Josh Donaldson said he has spent the winter, at least when his 2-month-old daughter Aubrey is asleep, watching reruns of "Survivor." No, it's not the Twins' 2020 highlight film.
Donaldson sat out more than half the nine-week 2020 season, his first under a four-year contract with the Twins, with a recurring calf injury, and when he did play, by the third baseman's own admission during Saturday's online-only TwinsFest, he and the Twins' slugging lineup rarely lived up to their reputation.
"I didn't feel like, offensively, we were playing as well as we anticipated," Donaldson said. "But we still won the division."
He's got a point. The Twins scored a team-record 5.80 runs per game in 2019, added the former MVP to the top of their lineup — and suffered the biggest one-year falloff in Minnesota history, to just 4.82 runs per game, 10th in the AL. Yet they kept winning anyway, posting only their fourth .600 season, just one win off the previous year's pace.
"It felt like our pitching staff really stepped up," Donaldson said via video call from his Alabama home. "A lot of people were just looking at our team and saying, hey, they're going to have to outslug everybody.

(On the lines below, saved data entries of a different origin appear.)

First-principles data

crystal & symmetry & theory & result \\
\hline
intermetallic Sc$_2$NiZn & P4/mmm & r²SCAN & E$_f$ -0.44 eV/atom \\
intermetallic Sc$_2$AuZn$_2$ & I4mm & r²SCAN & DOS(E$_F$) 0.46 per eV per atom \\
Zr5CuIn4 & P4/mmm & r²SCAN & ε$_1$ at 633 nm 2.2; absorptive part ε$_2$ of the complex permittivity for 633 nm light 16 \\
intermetallic CoIr$_2$ & I4/mmm & r²SCAN & D(E$_F$) with spin-orbit interaction 0.96 per eV per atom; SOC-corrected cohesive energy 5.76 eV/atom \\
First-principles data

Ge2ZrTiO6 [R3m] / SevenNet-0 (machine-learned potential) / V/N: 13.8 A^3/atom
MgCdGe2P4 [I-4], -2.4% biaxial strain in the (001) plane / HSE06@PBE / calculated band gap Eg: 2.17 eV
Mo4S7Se [R3m] / DFT (PBE) / mass density: 5.047 g/cm3 / mean nearest-neighbor separation: 2.423 angstrom / unit-cell parameter a: 6.896 angstrom / cell length c: 16.47 angstrom / ⟨dNN⟩ (Mo site, 6-fold coordination): 2.459 angstrom
ordered GaP0.75As0.25 [Amm2], at a pressure of 6 GPa / PBE+D3 / average electron effective mass: 0.34 m_0
BiSbSeTe2 [P21/m], +2.4% biaxial strain in the (010) plane, other dimensions held / HSE06+D3(BJ) / calculated band gap Eg: 0.43 eV
Ge2Bi2Te5 [Cm] / r2SCAN meta-GGA / calculated band gap Eg: 0.29 eV
Sr2FeOsO6 [P4/mmm] / DFT-LDA / electronic DOS in a window of about ±0.2 eV centered on the Fermi energy: 0.484 states/eV per atom / spin polarization near the Fermi level: 20.80 % / maximum local spin moment: 3.222 μ_B
cryolite-type Na3ScCl6, -1.6% isotropic strain within the (001) plane / DFT (PBE) / unit-cell parameter a: 6.676 angstrom / lattice parameter b: 7.091 angstrom / cell length c: 12.26 angstrom / mass density: 2.241 g/cm3 / mean nearest-neighbor separation: 2.587 angstrom / shortest center-to-vertex distance in the Cl coordination polyhedron: 2.481 angstrom
alpha-NiS [P63/mmc], -1.2% biaxial strain in the (0001) plane / PET-OMat-S (machine-learned potential) / strain energy: 1.561 meV per atom / average in-plane stress (tensile positive): -1.871 GPa
Pt3Zn3Al2 [R3m] / DFT (PBEsol) / electronic DOS in a window of about ±0.2 eV centered on the Fermi energy: 0.291 states/eV per atom
SnPtS4 [P2/m] / DFT-LDA / V/N: 19.1 A^3/atom
Ga2NP [P-4m2] / DFT (PBE) / bulk modulus: 102 GPa
Ba2TeO5 [C2/c] / LAK / calculated band gap Eg: 3.33 eV
Nb2Zr2N3 [I4/mmm], uniaxial strain ∥ [110]: +3.6% / PET-OMat-S (machine-learned potential) / strain energy: 12.88 meV per atom / uniaxial tensile stress (negative in compression): 9.095 GPa
PtO2, freestanding sheet, +1.6% in-plane biaxial strain / HSE06@PBE / valence band maximum below the vacuum level: 8.01 eV
Cs2HgF4 [I4/mmm], at a pressure of 2 GPa / PBE+D4 / calculated band gap Eg: 1.88 eV
Bi4Ti3O12 [C2/m], +1.6% (001) biaxial strain, out-of-plane dimension fixed / DFT (PBE) / mean nearest-neighbor separation: 2.002 angstrom / shortest center-to-vertex distance in the O coordination polyhedron: 1.792 angstrom / maximum first-shell O–neighbour separation r_max: 2.939 angstrom
ordered Ba0.5Ca0.5TiO3 [Amm2] / DFT (PBEsol) / enthalpy of formation: -3.24 eV atom⁻¹
TaVN2 [Pmm2], uniaxial strain ∥ [100]: -2% / PET-OMAD-S (machine-learned potential) / strain energy: 8.649 meV per atom / uniaxial tensile stress (negative in compression): -14.64 GPa
HgZn3S4 [Pm], at 1.5 GPa / PBE0@PBE / calculated band gap Eg: 3.04 eV
GaBP2 [R3m], -1.5% isotropic strain within the (0001) plane / DFT (PBEsol) (remark: without LO-TO splitting) / ω_max(Γ): 723 cm⁻¹
ordered CdS0.5Se0.5 [P3m1], P3m1 ordered phase, 50% dissimilar pairs / DFT (PBE) (remark: doubtful: it includes the strain energy of another functional's geometry) / energy difference ΔE with respect to the P3m1 arrangement having 33% dissimilar-atom pairs: 0.273 meV per atom
Heusler MnNi2Sb [Fm-3m] / DFT (PBEsol) / unit-cell parameter a: 5.966 angstrom / mass density: 9.199 g/cm3 / mean nearest-neighbor separation: 2.583 angstrom; vs experimental value: a = 6.013 Å (Cu2AlMn type (L21))
PbSrSn2O6 [P-6m2], at a pressure of 3 GPa / PET-OMat-S (machine-learned potential) / V/N: 15.1 A^3/atom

But we showed that we had the ability to win close games. Not just by going up there and hitting the home run ball, but by playing good defense, hitting good pitches and having the good bullpen we had last year. We were able to lock some games down."
That doesn't mean he wants to relive last year, starting with the empty stadiums and fabricated atmosphere, which mostly failed to trigger the adrenaline that he thrives on.
"It was a little creepy at times," the 35-year-old veteran said. "Three-two [count], eighth inning, you've got the game on the line and there's nothing going on. You're like, this is so … different."
He hopes he will be, too, and has recently ramped up his workouts in preparation for spring training, which begins for position players in three weeks.